What are the best ways to manage these hot spots, so they don’t create unnecessary problems for your logistics? Here’s a checklist worth implementing:
· Ensure that your suppliers adhere to proper pest management practices that align with or exceed your own. It’s not a bad idea to visit them periodically to see their protocols firsthand and confirm that they take regular preventive measures to keep pests out.
· Inspect every delivery truck that enters your facility to be sure that pests are not hitchhiking inside.
· Do the same inspection for the trucks that leave your premises. You can be held responsible if the goods you ship out are contaminated en route on an untidy carrier.
· Check every box before it enters your warehouse. Look for gnaw or bite marks from rodents, pest droppings, spider or insect webbing and damaged or leaking containers. Use a black light to detect rodent urine on shipments.
· Inspect anything coming inside your facility - from reams of paper to snacks for your breakroom. Every incoming shipment presents the potential for a pest intrusion.
· If you spot a pest or evidence of one, immediately isolate the infested shipment and notify your supplier. Call your pest management partner so they can inspect the damaged delivery and provide a plan to mitigate the problem within 24 hours.
· Remove shipments from their packing containers while they are still on your loading dock and store goods inside on raised pallets or in open shelving away from the floor.
One thing is for sure—you can keep your facilities clean and enlist your entire team to watch for pest pressures with the right training and protocols. Here are some easy practices to help you do that:
· Implement training that educates all employees about pest pressures and how to spot and avoid them. Emphasize the value of risk management. Ask your pest management professional to help with this training.
· Insist on regular sanitation. A clean facility contributes to pest defense.
· Look outside. Pests originate from the outdoors, so make sure the environment around your facility doesn’t encourage pest hiding places. Maintain your landscaping and keep it away from buildings, regularly empty and clean garbage dumpsters and clear away any food debris or standing water.
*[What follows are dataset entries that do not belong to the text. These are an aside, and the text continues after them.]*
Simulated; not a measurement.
{"formula": "Nb4VB6", "space_group": "Cmmm", "property": "magnetic ground state among collinear orders", "method": {"name": "r²SCAN", "program": "dft", "known_error": "On metals of V to Ni other than oxides and halides in our tests, it told rightly whether a magnet has a net moment or is an antiferromagnet in 82 of 96, made strong magnets' net moments 14% too large on average, and gave moments to 13 of 22 that have no magnetic order. Its competing phases and elements may have used any of our builds. Put on one zero, their energies agreed within 0.13 meV per atom in nine of ten, but about one magnetic run in fifty ended in another state."}, "notes": ["The moments are spins alone, and a site's is that within a sphere whose radius is about 0.4 of its atom's shortest bond.", "The polarisation is averaged over about 0.1 eV.", "This is the lowest state found from six collinear starts."], "caution": "Some of these results are doubtful; see the notes after them.", "structure": {"cell": {"a": 3.122, "b": 22.594, "c": 3.263}, "sites": [["Nb", "4i", 0, 0.388, 0], ["Nb", "4j", 0, 0.1933, 0.5], ["V", "2a", 0, 0, 0], ["B", "4i", 0, 0.2726, 0], ["B", "4j", 0, 0.0783, 0.5], ["B", "4j", 0, 0.4622, 0.5]], "relaxed_in": "r²SCAN", "starting_structure": "a calculated one from the Open Quantum Materials Database"}, "values": {"magnetic_order": "ferromagnetic", "kind_of_order_is_decided_in_this_method": false, "net_moment_μB_per_formula_unit": 0.07, "magnetisation_T": 0.007, "site_moments_μB": {"V": 0.08}, "spin_polarisation_at_fermi_level_percent": 1}, "ground_state": {"method": "r²SCAN", "program": "dft", "energy_above_hull_meV_per_atom": 56}, "notes_on_the_results": {"notes": ["Its moments are too faint for the states to be ranked, so the kind of order isn't decided.", "DFT often gives a metal weak moments that the real one lacks, so this one's may not be real."]}}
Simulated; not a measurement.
{"formula": "RbLiGa2Br8", "space_group": "R-3", "property": "refractive index and optical absorption", "method": {"name": "r²SCAN+rVV10 by independent particles, moved to HSE06's gap, without excitons, local fields, phonons or spin–orbit coupling", "program": "dft", "known_error": "In our tests on 54 crystals with direct gaps over 1.2 eV, it missed the refractive index measured below the gap by 3% on average, while Abbe numbers were about a quarter too high, and absorption near the edge was often only half the measured."}, "notes": ["The onsets rest on HSE06's gap, which is too narrow in such halides, and leave out excitons, which lower a real edge and so take back part of that error. In our tests on five, that gap lay from 1.5 eV under the measured edge of absorption to 0.3 above it.", "The remaining notes are on the crystal's structure and ground state.", "The gap of a halide in r²SCAN+rVV10 is typically 25 to 35% too narrow, by our tests."], "caution": "Some of these results are doubtful; see the notes after them.", "structure": {"cell": {"a": 6.618, "c": 28.29}, "sites": [["Rb", "3a", 0, 0, 0], ["Li", "3b", 0, 0, 0.5], ["Ga", "6c", 0, 0, 0.2484], ["Br", "6c", 0, 0, 0.3309], ["Br", "18f", -0.0079, 0.3337, 0.2236]], "relaxed_in": "r²SCAN+rVV10", "starting_structure": "a calculated one from the Alexandria database"}, "values": {"refractive_index_at_long_wavelengths": 1.84, "electronic_permittivity": 3.4, "refractive_index_at_589_nm": 1.88, "refractive_index_at_589_nm_by_polarisation": {"across c": 1.89, "along c": 1.87}, "birefringence_at_long_wavelengths": 0.019, "birefringence_at_589_nm": 0.021, "abbe_number": 30, "onset_of_direct_absorption_at_1_per_μm_eV": 4.8, "onset_above_band_gap_eV": 0.01, "onset_of_direct_absorption_at_10_per_μm_eV": 5.17, "direct_absorption_at_589_nm_per_μm": 0, "efficiency_of_an_ideal_solar_cell_0.5_μm_thick_by_direct_absorption_percent": 0.0}, "ground_state": {"method": "r²SCAN+rVV10", "program": "dft", "energy_above_hull_meV_per_atom": 1, "magnetic_order": "none"}, "notes_on_the_results": {"notes": ["Every transition is moved up by 0.71 eV, which makes the least direct gap 4.79 eV, as in HSE06. That is also its band gap.", "The transition across r²SCAN+rVV10's least direct gap, at Γ, is allowed: its Kane energy 2|p|²/m is 4.47 eV, as a mean over polarisations (6.7 across c and 0.00 along c). That is summed over the 2 transitions within about 0.03 eV of the lowest. Another strong transition lies only 0.11 eV higher, and isn't counted.", "Some polarisation reaches 1 per μm at 4.79 eV, and at 4.90 eV all of them do, a spread of 0.11 eV. By axis, it is first reached at 4.79 eV across c and 4.90 eV along c.", "Up to 12 eV, the mean ε₂, smoothed by 0.1 eV, has 5 peaks, of which the lowest in energy and the most prominent are 2.3 at 5.4 eV, 2.4 at 6.1 eV, 6.4 at 8.2 eV and 4.6 at 9.1 eV.", "Spin–orbit coupling, which is left out, narrows the least direct gap by 0.17 eV, and may move the onsets by as much."]}, "run_times": {"this_property": ["HSE06 single point with band energies (12 atoms, 25 k-points, bands at 6 k-points): 35 s on 16 vCPUs (Intel Xeon).", "r²SCAN+rVV10 single point with independent-particle optics (12 atoms, 49 k-points, 110 bands, k·p interpolation between the k-points): 54 s on 4 vCPUs (Intel Xeon).", "r²SCAN+rVV10 single point with independent-particle optics (12 atoms, 49 k-points, 1 k-point for the optics, 31 empty bands): 40 s on 4 vCPUs (Intel Xeon).", "Together these used 16 vCPU-minutes."]}}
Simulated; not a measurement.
{"formula": "K6Yb3P5S20", "space_group": "C2/c", "property": "a calculation that gave no result", "of": "the gap and the moments in HISS, a hybrid with two range separations", "method": {"name": "a middle-range hybrid, starting from the crystal as relaxed in r²SCAN+rVV10", "program": "The DFT code for the ground state", "in_general": "HISS has exact exchange only at middle range (Lucero et al., 2012). Spin–orbit coupling and zero-point motion are left out. Allowing for those, in our tests it usually beat HSE06 in main-group semiconductors above 1.5 eV (tetrahedral ones mostly within 0.3), copper and silver halides, and wide-gap ionic crystals, though there it stays too narrow. Narrower gaps were too wide, and transition-metal oxides' by up to 3 eV. The DFT code gives the levels and the moments, and our own scripts find the band edges among them."}, "notes": ["Its times may leave out other runs that it had begun."], "structure": {"cell": {"a": 26.977, "b": 12.537, "c": 25.183, "beta": 118.15}, "sites": [["K", "8f", 0.03, 0.1791, 0.0207], ["K", "8f", 0.0701, 0.2126, 0.2276], ["K", "8f", 0.0722, 0.1989, 0.7312], ["K", "8f", 0.1665, 0.3268, 0.5779], ["K", "8f", 0.1778, 0.4066, 0.3623], ["K", "8f", 0.2152, 0.2949, 0.0743], ["Yb", "8f", 0.0138, 0.486, 0.877], ["Yb", "8f", 0.1286, 0.0084, 0.442], ["Yb", "8f", 0.2334, 0.0387, 0.2454], ["P", "8f", 0.0692, 0.2647, 0.4103], ["P", "8f", 0.0856, 0.2607, 0.9074], ["P", "8f", 0.1263, 0.4505, 0.6915], ["P", "8f", 0.169, -0.0039, 0.5977], ["P", "8f", 0.1808, 0.0311, 0.3414], ["S", "8f", 0.0247, 0.1262, 0.3909], ["S", "8f", 0.0364, 0.1318, 0.8993], ["S", "8f", 0.0453, 0.3602, 0.4612], ["S", "8f", 0.0511, 0.3498, 0.3333], ["S", "8f", 0.0541, 0.3441, 0.8277], ["S", "8f", 0.0684, 0.3597, 0.6229], ["S", "8f", 0.0816, 0.4576, 0.2212], ["S", "8f", 0.0866, 0.3658, 0.9709], ["S", "8f", 0.0945, 0.0485, 0.5313], ["S", "8f", 0.0983, 0.0292, 0.3208], ["S", "8f", 0.1524, 0.2294, 0.4531], ["S", "8f", 0.1627, 0.2023, 0.9309], ["S", "8f", 0.1592, 0.1351, 0.1413], ["S", "8f", 0.1719, 0.4591, 0.163], ["S", "8f", 0.1822, 0.3602, 0.7616], ["S", "8f", 0.1937, 0.0968, 0.7986], ["S", "8f", 0.2007, 0.1679, 0.309], ["S", "8f", 0.2099, 0.1115, 0.661], ["S", "8f", 0.2153, 0.0422, 0.0555], ["S", "8f", 0.2303, 0.0258, 0.4321]], "relaxed_in": "r²SCAN+rVV10", "starting_structure": "a measured one from the Crystallography Open Database"}, "notes_on_the_results": {"notes": ["For this cell, the quick way to the hybrid's levels needs more memory than its run had here, and the other way might outlast the hours that it's given."]}, "run_times": {"this_calculation": ["The DFT code, check of an input that wasn't run, unfinished, 2 runs: 62 to 94 s each on 32 vCPUs (Intel Xeon)."]}}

· Audit the property and seal any opening that connects to the outside. Close cracks in walls and install door seals and sweeps.
· Practice first-in/first-out distribution. Your oldest products should always ship out first so that pests aren’t tempted to take up residence.
· Isolate problems. If you spot evidence of pest intrusion, isolate the product quickly to keep the issue from becoming more serious.
· If you manage multiple facilities, create a customized integrated pest management plan for each. Conditions at one site might differ from another.
When you think about it, your supply chain relies on multiple touchpoints and your reputation is only as strong as its weakest link. Partnering with a reputable pest management provider doesn’t just protect your facility from creepy, crawly intruders – it underscores the integrity of your business and its reputation for reliability.